| THE PROBLEM |
List the three things that make up "The criminal law combination" in the text on the general rights of the accused, leaving out the explanations in parentheses.
___ EXERCISE TEXT
Criminal Defense Attorney Resource Center

General Rights of the Accused

Burden of proof – In a criminal case, the burden of proof is the government (the prosecution). In order to get a conviction in court, they have to prove you guilty. If they cannot prove you guilty, you are by default not guilty. This means you don’t have to prove that you didn’t do it; you don’t have to prove anything. Even if the jury thinks you most likely did it or probably did it, that’s not enough. Most likely and probably = Not Guilty.

Level of Proof – The government must carry the burden of proof and must do so by proving you guilty beyond a reasonable doubt. This is the highest level of proof in our legal system (and the highest in the world). In civil cases (like car accidents or lawsuits by corporations for millions of dollars) the level of proof is much lower. The criminal law combination of the burden of proof (on the government), the level of proof (beyond a reasonable doubt), and the presumption of innocence (you’re not guilty unless the government meets it’s burden and proves you guilty beyond all reasonable doubt) – especially in the hands of a skilled Dallas criminal lawyer – can make it very difficult to convict.
______
___ EXTRACTED MATERIAL
Estimates for ideal, clean interfaces

| compound | functional | remark | work of separation [J/m²] |
|---|---|---|---|
| Fm-3m Pt(110) on P-3m1 Pr2O3(01-11) | surrogate r2SCAN+rVV10 | this method failed a lab check: work of separation | 1.99 |
| Al (111) deposited on CaCO3 (10−14) | surrogate r2SCAN+rVV10 | this method failed a lab check: a work of adhesion's change between two substrates | 0.58 |
| tetragonal AgGaSe2 (101) deposited on orthorhombic RbO (001) | surrogate r2SCAN+rVV10 | - | 0.31 |
| Pm-3m ZrIr3(111) on Pnma NiGe(011) | surrogate r2SCAN+rVV10 | - | 3.3 |
| P6422 TaSi2(0001) on Fd-3m Ge(111) | surrogate r2SCAN+rVV10 | this method failed a lab check: work of separation | 2.23 |
| I4/mmm In(001) on P6/mmm YSi2(10-11) | surrogate r2SCAN+rVV10 | - | 1.09 |
| tetragonal Hf3Si2 (110) deposited on InSe (0001) [P63/mmc] | surrogate r2SCAN+rVV10 | this method failed a lab check: work of separation | 2.43 |
| B1 ThSe (100) deposited on cubic SrCl2 (110) | surrogate r2SCAN+rVV10 | this method failed a lab check: work of separation | 0.52 |
| I4/mcm KN3(001) on Fd-3m ZnGa2O4(100) | surrogate r2SCAN+rVV10 | - | 1.31 |
| Ca (001) deposited on quartz-structured SiO2 (0001) | surrogate r2SCAN+rVV10 | this method failed a lab check: a work of adhesion's change between two substrates | 0.3 |
| rhombohedral Ni3Se2 (01-12) deposited on cubic ScB12 (110) | surrogate r2SCAN+rVV10 | - | 1.59 |
| La (001) deposited on SrO (110) | surrogate r2SCAN+rVV10 | this method failed a lab check: a work of adhesion's change between two substrates | 1.51 |
| F-43m GaP(110) on I-42d ZnSiAs2(110) | surrogate r2SCAN+rVV10 | - | 1.94 |
| orthorhombic Ni2Si (100) deposited on cubic Sc4C3 (100) | surrogate r2SCAN+rVV10 | this method failed a lab check: work of separation | 3.87 |
| FeSi-type PdGa (100) deposited on tetragonal Ta2Ni (101) | surrogate r2SCAN+rVV10 | - | 3.83 |
| cubic LaRu2 (110) deposited on monoclinic Bi2In4S9 (100) | surrogate r2SCAN+rVV10 | this method failed a lab check: work of separation | 1.65 |
| Sb (0001) deposited on Li2O (111) | surrogate r2SCAN+rVV10 | this method failed a lab check: a work of adhesion's change between two substrates | 0.29 |
| tetragonal MoSi2 (101) deposited on tetragonal NbAs (101) | surrogate r2SCAN+rVV10 | - | 2.71 |
| Pm-3m TbHg(111) on Fm-3m ScSe(100) | surrogate r2SCAN+rVV10 | - | 1.31 |
| P-31m InSiTe3(0001) on P-3m1 MgCl2(0001) | surrogate r2SCAN+rVV10 | - | 0.17 |
| P6/mmm AlB2(0001) on I-42d AgAlS2(103) | surrogate r2SCAN+rVV10 | this method failed a lab check: work of separation | 1.05 |
| γ-Ni (100) deposited on cubic Nb3Al2C (100) | surrogate r2SCAN+rVV10 | - | 4.41 |
| P63/mmc Os(10-10) on Pnma BaCO3(101) | surrogate r2SCAN+rVV10 | this method failed a lab check: work of separation | 0.85 |
| hexagonal C (0001) deposited on face-centered cubic Rh (111) | surrogate r2SCAN+rVV10 | - | 0.7 |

Estimated by a model fitted to DFT

We ran ML-predicted HSE06 on Ta at a site normally held by Al next to Se substituting for O in θ-Al2O3 and found that its binding energy of the +2 complex is 0.23 eV.
When Be on the Zr sublattice as a nearest neighbour of the Be-on-Hf substitution in HfZrO4 (space group Pc) (an ordered alloy) is calculated with surrogate HSE06 (remark: shallow levels aren't counted), the transition level below conduction band (+1/0) is 4.87 eV.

Machine-learning estimates, not calculations

{"formula": "alpha-Al2O3", "case": "C on the O site paired with Cd on the Al site (C(O)–Cd(Al))", "xc": "surrogate DFT-HSE06", "remark": "shallow levels aren't counted", "trap level E_t − E_v (5+/3+) [eV]": 1.31}
{"formula": "polar orthorhombic HfO2", "sg": "Pca21, No. 29", "case": "As on the Hf site paired with Be on the Hf site (As(Hf)–Be(Hf))", "xc": "estimated DFT-HSE06", "remark": "shallow levels aren't counted", "trap level E_t − E_v (+/-) [eV]": 1.37}
{"formula": "β-Si3N4", "case": "Br on the N site paired with a vacancy on the Si sublattice (Br(N)–V(Si))", "xc": "ML-DFT-HSE06", "binding energy of the complex (Br(N) (q = 0) + V(Si) (q = -3) → (Br(N)-V(Si)) (q = -3), energy cost of separating the pair) [eV]": 4.94}
{"formula": "4H-SiC", "sg": "P63mc", "case": "Al on Si's site next to vanadium (V, which isn't a vacancy) on C's site", "xc": "ML-estimated DFT-HSE06", "remark": "shallow levels aren't counted", "trap depth E_c − E_t (0/-) [eV]": 0.56}
{"formula": "alpha-quartz SiO2", "case": "K on the Si site paired with Sn on the Si site (K(Si)–Sn(Si))", "xc": "ML-DFT-HSE06", "remark": "shallow levels aren't counted", "trap level E_t − E_v (2+/+) [eV]": 0.09}
{"formula": "wurtzite GaN", "case": "Mn interstitial migration, singly positive", "xc": "estimated DFT-HSE06", "migration barrier [eV]": 1.2}
{"formula": "monoclinic Ga2O3", "case": "Be interstitial defect paired with a native Ga interstitial (Be(i)–Ga(i))", "xc": "surrogate DFT-HSE06", "remark": "shallow levels aren't counted", "trap level E_t − E_v (5+/3+) [eV]": 2.87}
{"formula": "c-Si", "case": "Bi at a substitutional site paired with a Mn interstitial defect (Bi(Si)–Mn(i))", "xc": "ML-estimated DFT-HSE06", "binding energy of the complex (Bi(Si) (q = +1) + Mn(i) (q = +1) → (Bi(Si)-Mn(i)) (q = +2), energy cost of separating the pair) [eV]": -0.16}
{"formula": "baddeleyite (ZrO2)", "case": "Sn on the Zr site paired with a Cl interstitial defect (Sn(Zr)–Cl(i))", "xc": "estimated DFT-HSE06", "remark": "shallow levels aren't counted", "trap level E_t − E_v (2+/+) [eV]": 0.52}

Estimated by a model fitted to DFT

| crystal | symmetry | case | functional | migration barrier [eV] |
|---|---|---|---|---|
| 3C-CSi | - | migration of the hafnium interstitial, net charge 0 | ML-predicted DFT (r2SCAN) | 1.74 |
| Y2O3 | Ia-3 | Ni migration by the interstitial mechanism, bixbyite, charge +1 | ML-estimated hybrid DFT (HSE06) | 0.95 |
| rutile O2Ti | - | v_O-mediated Te_O diffusion, doubly positive | ML-estimated DFT (r2SCAN) | 2.17 |
| zinc-blende GaP | - | migration of the vanadium interstitial, triply positive | ML-predicted hybrid DFT (HSE06) | 1.53 |
| diamond-cubic Si | - | migration of the tungsten interstitial, singly positive | ML-predicted DFT (r2SCAN) | 2.06 |
| TiN | Fm-3m | F migration by the vacancy mechanism, rock-salt, on Ti's site, paired with a vacancy of Ti | ML-predicted DFT (r2SCAN) | 3.51 |
| AlN | P63mc | B migration by the interstitial mechanism, wurtzite, charge +1 | surrogate hybrid DFT (HSE06) | 1.34 |
| YOF | R-3m | Zr migration by the interstitial mechanism, rhombohedral, charge +4 | ML-predicted hybrid DFT (HSE06) | 2.41 |
| cuprite Cu2O | - | migration of the gold interstitial, singly positive | ML-estimated DFT (r2SCAN) | 0.38 |
| rhombohedral AlLaO3 | - | migration of the chromium interstitial, triply positive | ML-hybrid DFT (HSE06) | 2.08 |
| bcc Mo | - | v_Mo-mediated Nb_Mo diffusion | ML-predicted DFT (r2SCAN) | 1.51 |
| zinc-blende AsGa | - | migration of the carbon interstitial, doubly positive | estimated DFT (r2SCAN) | 0.97 |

Estimated by a model fitted to DFT

1. SrZnO2 (001) with a HfSi (001) overlayer: estimated r2SCAN+rVV10 (remark: this method failed a lab check: work of separation) work of separation (WoS) 1.81 J m-2
2. Nb2O5 (100) with a K3P (0001) overlayer: estimated r2SCAN+rVV10 work of separation (WoS) 0.72 J m-2
3. Ag(001) on SnO2(100) (rutile structure): estimated r2SCAN+rVV10 (remark: this method failed a lab check: a work of adhesion's change between two substrates) interfacial cleavage energy 0.99 J m-2
4. Ce(001) on PtSi(011) (MnP structure): estimated r2SCAN+rVV10 (remark: this method has passed no lab check, and failed one on pairs that react) interfacial cleavage energy 3.31 J m-2
5. Zr3GeO8 (001) with an InNbO4 (010) overlayer: estimated r2SCAN+rVV10 work of separation (WoS) 2.48 J m-2
6. WO2 (100)/AgMg (110) interface: estimated r2SCAN+rVV10 (remark: this method has passed no lab check, and failed one on pairs that react) interfacial cleavage energy 1.63 J m-2
7. P63/mmc Hf(10-10) on P2/c MgWO4(010): estimated r2SCAN+rVV10 (remark: this method failed a lab check: work of separation) work of separation (WoS) 2.25 J m-2
8. Cs (100) with a Ti6O (0001) overlayer: estimated r2SCAN+rVV10 work of separation (WoS) 1.07 J m-2
9. I4/mmm TiAl3(001) on I-4 ZnAl2Se4(001): estimated r2SCAN+rVV10 (remark: this method failed a lab check: work of separation) work of separation (WoS) 1.79 J m-2
10. Pt(001) on NaTaO3(001) (orthorhombic perovskite structure): estimated r2SCAN+rVV10 (remark: this method failed a lab check: a work of adhesion's change between two substrates) interfacial cleavage energy 1.14 J m-2
11. Fm-3m Co2FeAl(100) on P213 ZrOS(100): estimated r2SCAN+rVV10 (remark: this method failed a lab check: work of separation) work of separation (WoS) 2.71 J m-2
12. P-3m1 BaMg2P2(0001) on Fm-3m Cs2SnCl6(111): estimated r2SCAN+rVV10 work of separation (WoS) 0.52 J m-2
13. BaSiF6 (10-10) with a Gd2Ti2O7 (110) overlayer: estimated r2SCAN+rVV10 work of separation (WoS) 0.48 J m-2
14. PtSi (100) with a Ti2GaN (0001) overlayer: estimated r2SCAN+rVV10 work of separation (WoS) 4.45 J m-2
15. La2Pd2O5 (110) with a PdCoO2 (0001) overlayer: estimated r2SCAN+rVV10 (remark: this method failed a lab check: work of separation) work of separation (WoS) 2.2 J m-2
16. ZnCN2 (110) with an YbHg (100) overlayer: estimated r2SCAN+rVV10 (remark: this method failed a lab check: work of separation) work of separation (WoS) 1.41 J m-2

Machine-learning estimates, not calculations

With surrogate r²SCAN+rVV10, we obtain for orthorhombic CsCuO (110) with an α-Al (100) overlayer (remark: this method failed a lab check: work of separation) a work of separation of 0.41 J/m². With surrogate r²SCAN+rVV10, we obtain for tetragonal SrWO4 (112) with a monoclinic LuTaO4 (010) overlayer a work of separation of 1.08 J/m².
Rough figures, taken from calculations and perturbed at random

Formula & Case & Method & Remark & Result \\
\hline
monoclinic ZrO$_{2}$ & chlorine–oxygen defect pair (Cl$_{O}$–O$_{i}$) & approximate HSE06 hybrid DFT & Cl_O–O_i(0) has rearranged away from the named sites & E$_{bind}$ (neutral pair from neutral constituents, energy released on pairing) 2.43 eV \\
3C-SiC & phosphorus–vacancy defect pair (P$_{Si}$–V$_{Si}$) & approximate HSE06 hybrid DFT & P_Si–v_Si can rearrange into a lower defect; v_Si can rearrange into a lower defect & E$_{bind}$ (P$_{Si}$[+] + V$_{Si}$[-] → (P$_{Si}$-V$_{Si}$)[0], energy released on pairing) 0.67 eV \\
______
| SOLUTION TO THE PROBLEM |
- the burden of proof
- the level of proof
- the presumption of innocence